The mindset shift in online versus offline costs

Almost everything you pay for in online direct marketing is a fixed cost.  You need to buy an email platform, an online database, an advocacy platform, donation management, a content management system, etc.  Once you have these things, they scale relatively well with few costs.  Sure, there may be tiered pricing for a lot of things, but usually not many tiers.

Almost everything you pay for in offline direct marketing is a marginal cost.  If you want to send one more mailer, you have to pay for the additional paper, printing, postage, envelope, etc.  Very few own their own printing presses; you pay someone a marginal cost to absorb that fixed cost.  

This leads to vastly different outlooks on life for online and offline marketers, each with its own flaw.  An online marketer (especially from five years ago or so) is comfortable to pray and spray, counting on multiple emails to to sway where quality of email does not.  Similarly, if ads are CPC or CPA (go here for a glossary if these terms are new), you can put out bad ads and wait for volume to save you.  Your costs were up front.

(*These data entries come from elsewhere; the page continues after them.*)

Computed values

At the a learned potential, quasi-harmonic to first order, on a structure that the potential relaxed and DFT didn't level, hexagonal Hf4Al3 (P6/mmm, no. 191) shows an orientationally averaged coefficient of linear thermal expansion α at room temperature from a machine-learned interatomic potential of 8.3 ppm/°C, an average linear CTE (300–1000 K, MLIP) of 8.7 ppm/°C, a Grüneisen parameter γ at room temperature (MLIP) of 1.49, an αV KT (300 K, ML potential) of 3.00 MPa/K, a linear thermal expansion coefficient along the a axis at room temperature from a machine-learning potential of 7.3 ppm/°C and a b-axis CTE at room temperature (ML potential) of 7.3 ppm/°C.
According to a learned potential, quasi-harmonic to first order, on a structure that the potential relaxed and DFT didn't, orthorhombic PrNi (Cmcm, no. 63) has an orientationally averaged coefficient of linear thermal expansion α at room temperature from a machine-learned interatomic potential of 12.1 ppm/°C, a Grüneisen parameter γ at room temperature (MLIP) of 1.32, an αV KT (300 K, ML potential) of 2.50 MPa/K, a linear thermal expansion coefficient along the a axis at room temperature from a machine-learning potential of 14.0 ppm/°C, a b-axis CTE at room temperature (ML potential) of 23.9 ppm/°C and a thermal expansion coefficient along the c axis at room temperature from a machine-learned potential of -1.6 ppm/°C.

Calculated properties

Crystal & Space group & Functional & Result \\
\hline
CsRu(CN)$_{3}$ & I$\bar{4}$3m & r²SCAN+rVV10 & total magnetic moment per atom 0.0 μ_B/atom \\
LiSrSb & Pnma & r²SCAN+rVV10 & shear modulus G 29 GPa; Young modulus 70 GPa \\
Ga$_{5}$As$_{5}$H$_{5}$IBr$_{4}$ & Pmn2$_{1}$ & r²SCAN+rVV10 & shear modulus G 10 GPa; Young modulus 25 GPa \\
InGe$_{2}$Se & P$\bar{3}$m1 & HSE06+D3 & mean atomic volume 25 A^3/atom \\
Mg$_{2}$HfZr$_{3}$N$_{6}$ & C2 & r²SCAN, from the optical spectrum & Drude plasma energy ħω_p 4.90 eV \\
Nd$_{2}$TiO$_{5}$ & P2$_{1}$/c & PBEsol & B$_{0}$ 75 GPa \\
CdZn$_{5}$Se$_{3}$S$_{3}$ & P1 & HSE06 & E$_{f}$ -0.9 eV per atom \\
GeSiC2 & P-4m2 & r²SCAN+rVV10 & total magnetic moment per atom 0.0 μ_B/atom \\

Simulation summary

| Formula | Space group | System | Method | Result | lab value |
|---|---|---|---|---|---|
| Cu₆TaNbS₈ | P4̄m2 | - | DFT-r2SCAN | ΔEf -0.72 eV atom⁻¹ | - |
| Hf₇As₄ | C2/m | Nᵢ | DFT-r2SCAN | Eb of one added N atom 2.14 eV; relaxation volume Ω_rel of an interstitial nitrogen atom 3.7 Å³; change in total magnetization of the cell upon insertion of one N atom -0.75 μB | - |
| Zn₂GeSiN₄ | P2₁ | - | DFT-HSE06 | theoretical Eg (direct) 4.13 eV | - |
| CaPd | Pm3̄m | Hᵢ | BEEF-vdW | Eb of one added H atom 0.21 eV; relaxation volume Ω_rel of an interstitial hydrogen atom 0.4 Å³; change in total magnetization of the cell upon insertion of one H atom 0.00 μB | - |
| W₂In | P3̄m1 | (011̄1) slab | RPBE | nitrogen adsorption energy calculated with the RPBE functional -0.85 eV | - |
| Hg3CdSe4 | Pmn21 | - | HSE06+D3 | theoretical VBM–CBM gap 0.34 eV | - |
| rock-salt argentous fluoride | - | - | DFT-r2SCAN | calculated density 7.07 g/cm3; formation energy with respect to competing phases 20 meV per atom; cohesive energy 3.00 eV atom⁻¹ | density 7.076 g/cm³ (293 K), cohesive energy 136 kcal/mol (six-coordinate structure) |
| C₄N₅S₃ | P2₁/c | - | DD-RSH-CAM | theoretical VBM–CBM gap 0.88 eV | - |
| infinite-layer NdNiO₂ | - | - | DFT-r2SCAN | ΔEf -2.38 eV atom⁻¹ | - |
| Ba6PtTi5O18 | P3m1 | - | r²SCAN+rVV10 | ΔEf -3.21 eV atom⁻¹ | - |
| AlAsSe3 | P21 | - | r²SCAN+rVV10 | ΔEf -0.52 eV atom⁻¹ | - |
| PbZn₁₅O₁₆ | Cm | - | B3LYP | theoretical VBM–CBM gap 2.65 eV | - |
| Lu2CoAl4Si2 | I4/mmm | (001) surface | RPBE | hydrogen adsorption energy calculated with the RPBE functional -0.06 eV | - |
| HgCd2SeS2 | Cmc21 | - | r²SCAN, with the LDA for the positron | lifetime of delocalized positrons in the perfect lattice 249 ps | - |
| BaCu₂Sn₂ | P4/nmm | - | DFT-r2SCAN | cell volume per atom 23.5 Å^3/atom | - |
| Hf₃Zr₂N₄ | C2/m | - | DFT-r2SCAN | modulus of rigidity (G) 125 GPa; modulus of elasticity 317 GPa | - |
| Li₂ReBr₆ | P3̄1m | - | r²SCAN+rVV10 | K0 16 GPa | - |
| RhCd₂ | P4/mmm | - | r²SCAN+rVV10 | ΔEf -0.16 eV atom⁻¹ | - |
| perovskite TbVO₃ | Pnma | - | r²SCAN+U | Li insertion capacity 101 mAh/g | - |
| LaPdSb | P6₃/mmc | (101̄3) slab | DFT-r2SCAN | E_surf 0.97 J m-2 | - |
| Ag₂HgGeSe₄ | I4̄ | - | DFT-r2SCAN | cell volume per atom 26.6 Å^3/atom | - |
| ScSbTe₃ | R3m | - | DFT-HSE06 | theoretical Eg (direct) 1.01 eV; theoretical band gap with SOC 0.41 eV | - |
| Ag2GeSeS2 | Cmc21 | - | the study of doping limits (r²SCAN+rVV10, against HSE06's band edges) | upper limit of the Fermi level under n-type doping, measured down from the CBM 0.26 eV; lowest Fermi level attainable by p-type doping, referenced to the VBM 0.03 eV; max(n-type doping limit below CBM, p-type doping limit above VBM) 0.26 eV | - |
| Al₂SiTe | I4̄2d | - | DFT-r2SCAN | clamped-ion permittivity ε∞ computed with the r2SCAN functional 9.70 | - |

These ignore the hidden marginal costs of online: time and attention.  Time is the human resources you are putting into delivering and sending messages, which do go up with the number of different messages that are going out.  But more importantly, the attention of your audience is a finite resource.  Every time you deliver a message of valid and important to that person, you fill up that resource.  Every time you deliver an irrelevant message, you draw from that well — until there’s nothing left.

A recent DMA blog post talked about how ad blocking is a bad choice because it is a nuclear option, shutting down all ad communication with a consumer that is really trying to shut down bad ads.  I agree with the sentiment, but think the fault for that lies not with consumers choosing ad blocking or the ad blockers themselves, but in the advertisers that favor bulk over connection and interruption over permission.


On the flip side, offline direct marketers have been trained to the net.  Because there is a marginal cost to a piece, that cost must be covered by marginal revenue.  This leads to equal and opposite mistakes:

  • Overcommunication to donors with pieces that have positive net, never looking at the irritation caused or the declining revenues per piece until you have 20 pieces netting $.05 per when you could have four pieces netting $.50 per.
  • Underinvestment in strategies that are temporarily net negative.  This can be:
    • Acquisition, which can pay for itself over time
    • Lapsed reactivation – ditto
    • Cultivation communications.  Research shows that you can reduce churn significantly by asking about someone’s donor experience. Will this have upfront costs?  Yes.  But the cost will be more in the long term to have to reacquire those donors or get new ones to replace those to leave.

In short, offline and online need to learn from and appreciate the differences in their cost structures.  But they shouldn’t be bound by these structures to inevitable, unenviable fates.